Less than a year later, Cresswell brought his herd down the same trail as Goodnight traveled, settling just down the river from Adobe Walls and his friend, Goodnight.

Later that year, Goodnight moved on south into Palo Duro Canyon, eventually grazing over a million acres. Cresswell grazed his herds from the Canadian River north to the Oklahoma Strip, which included 1.25 million acres.

They were neighbors and friends, sold and bought cattle from each other and were prominent respected citizens. When Goodnight was elected the first president of the Panhandle Stock Association in 1880, Cresswell served as vice-president.

When the famous drift fence was built across the Texas Panhandle north of the Canadian River, Cresswell built east into Oklahoma and Goodnight and others built west into New Mexico .

Both changed with the times, accepting new barbed wire fences as inevitable and needed. Each protected their rights but neither turned vicious with the nester/settler problems.

Charles and Mary Ann Dyer Goodnight Marker
Photo courtesy Marlee Goodnight Dickerson
Goodnight, Texas
At this point, the year 1886-87, the parallels stop. Today, we know almost every accomplishment and every word Goodnight said or did. Books have been written and a museum is being developed in his memory.

Almost no one remembers Henry Cresswell. I finally found where he had died of blood poisoning in January of 1905 and is believed to be buried at Pueblo. Why was he not remembered better? Because the winter of 1886-87 brought prolonged blizzards and cold, killing hundreds of thousands of livestock on the Great Plains.
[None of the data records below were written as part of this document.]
Computed values

## 2H-S$_{2}$Sn [P$\bar{3}$m1, #164], scheme: MBD-FI, parts: layers
HSE06+MBD-FI (on r2SCAN+rVV10's structures) results
HSE06 exfoliation energy per unit area with many-body dispersion (MBD-FI): 10.9 meV/Å^2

{"formula": "cubic perovskite SrFeO3", "case": "AFM stacking of FM (110) layers", "xc": "PBEsol", "total magnetic moment per atom [μB/atom]": 0.00, "observed": "SrFeO3 (Pm-3m): saturation moment per atom = 0.7 μB (in a saturating field, 4 K, pulsed-field magnetization along [111])"}
{"formula": "ScBi2FeO6", "sg": "R3", "case": "(0001) plane strained biaxially by +1.5%", "xc": "PBEsol+U", "remark": "not the ground state", "total magnetic moment per atom [μB/atom]": 0.50}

Those ranchers like Goodnight, living below the caprock, survived with little loss. Cresswell, grazing the high plains, survived and continued operating but never recovered financially to the level enjoyed before the blizzards. The difference was basically about 500 feet in altitude.

Delbert Trew

"It's All Trew"
August 21, 2007 Column

Charles Goodnight Historical Marker
Photo courtesy Curtis Carter
Historical Marker - On FM 52 in Oran
Charles Goodnight
Here at Black Springs in the Keechi Valley in 1857, the celebrated pioneer open range cowman and trail driver Charles Goodnight (1836-1929) located his first ranch on the extreme Indian frontier of Texas. From here he took part in the 1860 Pease River fight when Cynthia Ann Parker was recaptured from Comanches, he served as scout and guide for the Texas Rangers during the Civil War and in 1866 he laid out the Goodnight-Loving cattle trail, over which thousands of longhorns were driven to market in New Mexico. In 1867 at Fort Sumner, New Mexico, his partner Oliver Loving died from wounds suffered in an Indian attack. Without the aid of an undertaker, Goodnight carried the body by wagon through hostile Indian territory for burial at Weatherford (24 miles southeast).

Goodnight extended his cattle trails to Wyoming and to Colorado, where he started a ranch near Pueblo. In 1876 he established the first cattle ranch in the vast Texas panhandle, which became the internationally known JA Ranch. Involved in the preservation of the area's native buffalo, he also bred the first herd of cattalo by crossing buffalo with range cattle.

Goodnight's pioneer efforts led to the development of the frontier and the Texas cattle industry.